I have this complex number: $$e^{t \sin \phi - i \tan \phi} $$
I want to find its conjugate however I am confused by the form it is currently in. I was thinking of it to be similar to $re^{i\theta}$ , with $r$ being $1$ here, but the $t\sin$ in the exponent is giving me issues.

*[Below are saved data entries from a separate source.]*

Orthorhombic Er3Mn8B6 from first principles

The starting structure is that of Sr3Rh8B6 (Fmmm), with Sr replaced by Er, and Rh replaced by Mn.

VASP relaxed the atoms and the lattice in PBE, with PBE PAW potentials (B, Mn_pv, Er_3), a 520 eV cutoff, Gaussian smearing of 0.1 eV and 6×6×6 k-points along the computed cell's own vectors. The spins are collinear and spin–orbit coupling is left out, so no moment has an orbital part. An atom's moment is the part within a sphere round it, so the atoms' moments needn't add up to the cell's. In a test, such moments on V to Ni lay typically 0.2 to 0.4 μB from measured ordered moments. In a test, a search of spin orders like the one below ended with antiparallel spins for three in four known antiferromagnets, and with parallel ones for seven in eight ferromagnets.

Computing times, on virtual CPUs of a shared Intel Xeon server
Method | k-points | Work | Runs | Total CPU time
PBE (VASP) | 6×6×6 | 1 cell of 17 atoms, relaxed | 5 | 7.7 h
A total includes any relaxation, mostly from another method's geometry, and further runs for band edges, spin states, other properties or references, whose cells and meshes can differ.

The 4f electrons of Er are frozen in the core, as in Er³⁺, so no computed moment includes theirs. By Hund's rules the free ion has 9 μB, from spin and orbit together, and a crystal's field can lower that. The PBE formation energy is against the pure elements, each relaxed by the same method, and has no fitted corrections. In a test on known compounds, such values lay typically 0.05 eV per atom from measured enthalpies, and over 0.18 in one case of ten. It doesn't show whether the crystal is stable against other compounds.

The crystal is orthorhombic, Fmmm (No. 69), with a = 5.108 Å, b = 9.236 Å, c = 17.169 Å. These and the sites are of the conventional cell, and the computed one has 17 atoms.

Element | Site | Position | Spin moment in PBE, without the 4f electrons of Er (μB)
B | 16m | 0, 0.1450, 0.1759 | −0.10
B | 8h | 0, 0.1679, 0 | −0.12
Mn | 16j | 1/4, 1/4, 0.0902 | 1.96
Mn | 8i | 0, 0, 0.0821 | 1.70
Mn | 8f | 1/4, 1/4, 1/4 | 1.20
Er | 8i | 0, 0, 0.3174 | −0.12
Er | 4b | 0, 0, 1/2 | −0.18

Property | Method and value
Net spin moment of the 17-atom cell, without the 4f electrons of Er | PBE gives 12.85 μB
Formation energy | PBE gives −0.347 eV/atom
Volume | PBE gives 11.91 Å³ per atom

In PBE the state given has parallel spins, and no gap or one of under 0.1 eV. Its spins started with sizes of 4 μB on Mn. The crystal was first relaxed from a start with parallel spins, and two other patterns of signs were then tried at that geometry. The first state is the one given. The nearest other had antiparallel spins that cancel, and lay 51 meV per atom of Mn above it. An order that wasn't tried may lie lower. The relaxation kept the symmetry of the atoms and their starting spins. Any distortions of under 0.02 Å were then averaged out.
Trigonal LiFeC2O6 from first principles

The starting structure is Materials Project mp-753899.

Method
The geometry is from r2SCAN (our DFT code, 500 eV cutoff) under symmetry constraints. Single-point runs followed with the hybrid HSE06 (our DFT code). Values from PBEsol (our DFT code) follow a separate relaxation.

Computing times, on virtual CPUs of a shared AMD EPYC server
Method | k-points | One run
r2SCAN (our DFT code) | 8×8×8 | 93 s on 1 CPU
r2SCAN (VASP) | 8×8×8 | not given
PBEsol (our DFT code) | 8×8×8 | 65 s on 1 CPU
r2SCAN (our DFT code, second run) | 8×8×8 | 40 s on 1 CPU
HSEsol (our DFT code) | 4×4×4 | 68 s on 1 CPU
HSE06 (our DFT code) | 8×8×8 | 42 s on 8 CPUs
HSE06 (VASP) | 8×8×8 | not given
PBEsol+DMFT (w2dynamics) | 10×10×10 | not given
One run is the wall time to compute the 10-atom cell from scratch, at fixed geometry with those k-points, plus any analysis of its bands, orbitals and charges, which differs between methods. HSE06 (VASP) takes its exact exchange from every second k-point along each axis. DMFT's k-points and times are for primitive cells, which can have fewer atoms, and one run covers its bands and all the iterations of its loop.

The formation energy's elemental references include diamond-cubic C. Bulk LiFeC2O6 was computed with parallel spins. At its relaxed geometry under PBEsol, the lower of two antiparallel starts ends about 50 meV per magnetic atom lower, so the moment, gap and stability given are not the ground state's.

Structure
The crystal is trigonal (R-3). Its primitive cell in POSCAR format:
LiFeC2O6
1.0
2.3146 1.3363 4.9773
-2.3146 1.3363 4.9773
0 -2.6727 4.9773
Li C O Fe
1 2 6 1
Direct
0 0 0
0.7546 0.7546 0.7546
0.2454 0.2454 0.2454
0.0385 0.4845 0.7393
0.9615 0.5155 0.2607
0.4845 0.7393 0.0385
0.5155 0.2607 0.9615
0.7393 0.0385 0.4845
0.2607 0.9615 0.5155
0.5 0.5 0.5

Li has 6 O at 2.17 Å; Fe has 6 O at 2.02 Å; C has 3 O at 1.28 Å.

Properties
Property | r2SCAN | HSE06 | PBEsol
Band gap (eV) | 1.53 | 3.37 | 0.57
Formation energy (eV/atom) | −1.687 | n/a | −1.528
Spin moment per atom (μB) | 0.50 | 0.50 | 0.50
Volume per atom (Å³) | 9.24 | n/a | 9.24
Bulk modulus (GPa) | n/a | n/a | 73
Harmonic-mean hole mass (m_e) | n/a | 2.30 | n/a

In r2SCAN the valence edge is mainly O p; the conduction edge is mainly Fe d. mTASK in the program VASP has no result, as it failed a test of convergence. Dynamical mean-field theory (PBEsol+DMFT in w2dynamics; U = 7.2 eV and J = 0.82 eV on Fe d; a static U of 8 eV on O p) describes the paramagnet at 600 K. Such results depend on U and J, and a gap is typically 0.6 eV off. The paramagnet is an insulator, whose states are 40% Fe d just below the gap and 83% just above. It has a gap of about 4.8 eV and unscreened d moments of up to 4.7 μB.

Stability
At 0 K, PBEsol finds no imaginary vibration at the zone centre.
Crystal record: VCo3Ni4 (I4/mmm)

The starting structure is a calculated one from the Alexandria database (agm003551857).

The geometry is from r2SCAN (our DFT code, 500 eV cutoff) under symmetry constraints. Single-point runs followed with PBEsol+SOC (VASP). Values from PBEsol (our DFT code) and the machine-learned potential MACE-MPA-0 follow a separate relaxation.

Computing times, on virtual CPUs of a shared AMD EPYC server
Method | k-points | One run
r2SCAN (our DFT code) | 11×11×11 | 1.8 min on 2 CPUs
r2SCAN (VASP) | 11×11×11 | not given
PBEsol (our DFT code) | 11×11×11 | 1.8 min on 1 CPU
PBEsol+SOC (VASP) | 11×11×11 | not given
r2SCAN (our DFT code, second run) | 11×11×11 | 74 s on 2 CPUs
MACE-MPA-0 | n/a | under 1 s on 1 CPU
PBEsol+DMFT (w2dynamics) | 10×10×10 | not given
One run is the wall time to compute the 8-atom cell from scratch, at fixed geometry with those k-points, plus any analysis of its bands, orbitals and charges, which differs between methods. DMFT's k-points and times are for primitive cells, which can have fewer atoms, and one run covers its bands and all the iterations of its loop.

r2SCAN tends to overstate a metal's moments. The density of states is a broadened average over interpolated bands, and can be 20% or more from the value at the Fermi level itself. The spins were started parallel, and another order may lie lower.

Formation energy (eV/atom): PBEsol gives −0.091, MACE-MPA-0 gives −0.089
Spin moment per atom (μB): PBEsol gives 0.60, PBEsol+SOC gives 0.61
Volume per atom (Å³): PBEsol gives 10.53, MACE-MPA-0 gives 11.12
Bulk modulus (GPa): PBEsol gives 240, MACE-MPA-0 gives 232
Density of states at E_F (states/eV per atom): PBEsol gives 1.14, PBEsol+SOC gives 1.18
Shear modulus (GPa): PBEsol gives 120, MACE-MPA-0 gives 121

The hybrid HSE06 in our DFT code has no result, as its electronic state failed the program's own checks. The hybrid HSE03 in our DFT code has no result, as its electronic state failed the program's own checks. Dynamical mean-field theory (PBEsol+DMFT in w2dynamics; U = 7.3 eV and J = 0.88 eV on Co d; U = 8.5 eV and J = 0.93 eV on Ni d; U = 4.9 eV and J = 0.64 eV on V d) describes the paramagnet at 600 K. Such results depend on U and J. The paramagnet is a metal whose quasiparticles are damped, so its mass enhancement is rough. It has a mass enhancement of 2.4 and unscreened d moments of up to 1.1 μB.

At 0 K, PBEsol finds no imaginary vibration at the zone centre.

The crystal is tetragonal (I4/mmm). Its primitive cell in fractional coordinates:
a, b, c = 3.454, 3.454, 7.671 Å; α, β, γ = 103.01°, 76.99°, 90°
V 0 0 0
Co 0.5 0.5 0
Co 0.2515 0.7485 0.497
Co 0.7485 0.2515 0.503
Ni 0.6244 0.8756 0.7512
Ni 0.3756 0.1244 0.2488
Ni 0.1244 0.3756 0.7512
Ni 0.8756 0.6244 0.2488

In addition, how would I get the trig functions into $x+iy$? Normally I would have done $re^{i\theta}$ which would then be $r(\cos \theta + i \sin \theta)$.
On
So you've got $$e^{t \sin \phi - i \tan \phi} = \underbrace{e^{-i \tan \phi}}_{\text{complex}}\underbrace{e^{t \sin \phi}}_{\text{real}}$$ So the complex conjugate here would be \begin{equation} e^{i \tan \phi} e^{t \sin \phi} \end{equation} i.e. where we have used $y^* = \alpha^* z^* = \alpha z^*$ since $\alpha$ is real. and the conjugate of $z = e^{i \tan \phi}$ is $z^* = e^{-i \tan \phi}$
On
We have that
$$e^{t\sin \phi-i\tan \phi}=e^{t\sin \phi}\cdot e^{-i\tan \phi}$$
and therefore
$$\overline{e^{t\sin \phi-i\tan \phi}}=\overline{e^{t\sin \phi}\cdot e^{-i\tan \phi}}=e^{t\sin \phi}\cdot \overline{e^{-i\tan \phi}}=e^{t\sin \phi}\cdot e^{i\tan \phi}=e^{t\sin \phi+i\tan \phi}$$
indeed
$$e^{i\theta}=\cos \theta+i\sin \theta \implies \overline{e^{i\theta}}=\overline{\cos \theta+i\sin \theta}=\cos \theta-i\sin \theta=e^{-i\theta}$$
$$\overline{e^z}=e^{\overline z}$$
because
$$\overline{e^z}=e^{x}\overline{(\cos y+i\sin y)}=e^{x}{(\cos\ y-i\sin y)}=e^{\overline z}.$$
More generally, if $f$ is an holomorphic function taking real values on the real axis, $\overline{f(z)}=f(\overline z)$.